Paperhand Puppet Intervention
• Through Sept. 5 at Forest Theatre
• Sept. 9-11 at N.C. Museum of Art

Those willing to brave the humidity of a summer’s night will find many a smile at Chapel Hill’s Forest Theatre with Paperhand Puppet Intervention’s The Serpent’s Egg. Water bottles are, thankfully, just a dollar.

The production takes the form of five “cycles” dealing with concepts of life, death and immortality that tie into all sorts of big cosmic mythological ideas, but can mostly be enjoyed for the cool big puppets.

And what puppets they are! A serpent made of human bones sets the stage, collapsing into piles overtaken by plant growth before limbs assemble into a massive two-sided Eve, which has a unique encounter with a giant, slithering serpent.
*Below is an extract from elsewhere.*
Calculated properties

According to GGA-PBEsol, tetragonal Cs2CuAuI6 (space group I4/mmm) (remark: doubtful) has an orientationally averaged electronic relative permittivity ε_r,∞ of 11.48 and a direction-averaged n(0) of 3.388. At the GGA-PBEsol level, monoclinic La2Au2CuPt3 (space group Cm) (+1.2% (001) biaxial strain) shows an E_strain of 2.299 meV/atom and an average in-plane stress (σ_xx + σ_yy)/2 (tensile > 0) of 1.635 GPa.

Geometric shapes form into a dancing stick figure man. A dragon combining the classic medieval imagery and the long, snaking figure of Chinese New Year parades does battle with an army of knights drawn from everything from the Spartans to fascist police in a tableau vaguely resembling Picasso’s “Guernica” (you’ll be rooting for the dragon).

The dragon itself later soars into the audience, as does a flock of blue birds. Puppeteers clad in giant papier-mâché baby heads that are equal parts unsettling and adorable re-enact the story of life, while skeletons dance, Mexican-style reapers cavort on bone horses and towering plant-people reach out to the golden hands of a giant sun.

This is all highly impressionistic; the emphasis of the hour-and-a-half show is less on plot than imagery, which makes the final sequence of silhouette puppets, narrated by writer/ director Donovan Zimmerman, a bit of a comedown. Rather than being a dramatic finale, it feels as if the audience is being told everything it’s already seen over the course of the evening, with some monologues about goddess power thrown in for good measure. The last section isn’t necessarily bad, but this denouement saps energy from the show, taking it small after the audience has experienced big, big concepts.

In its wordless state, The Serpent’s Egg is a lovely piece of all-ages storytelling whose images range from the bizarre to the fantastic, and sometimes both. Though it features numerous unexplained mythological references, there’s nothing that would go over the heads of audience membersor their children, who will likely enjoy the babies and the giant dragon. Even if you leave still uncertain of the significance of the egg in question, the show is still one of the few things worth leaving the house for in this weather.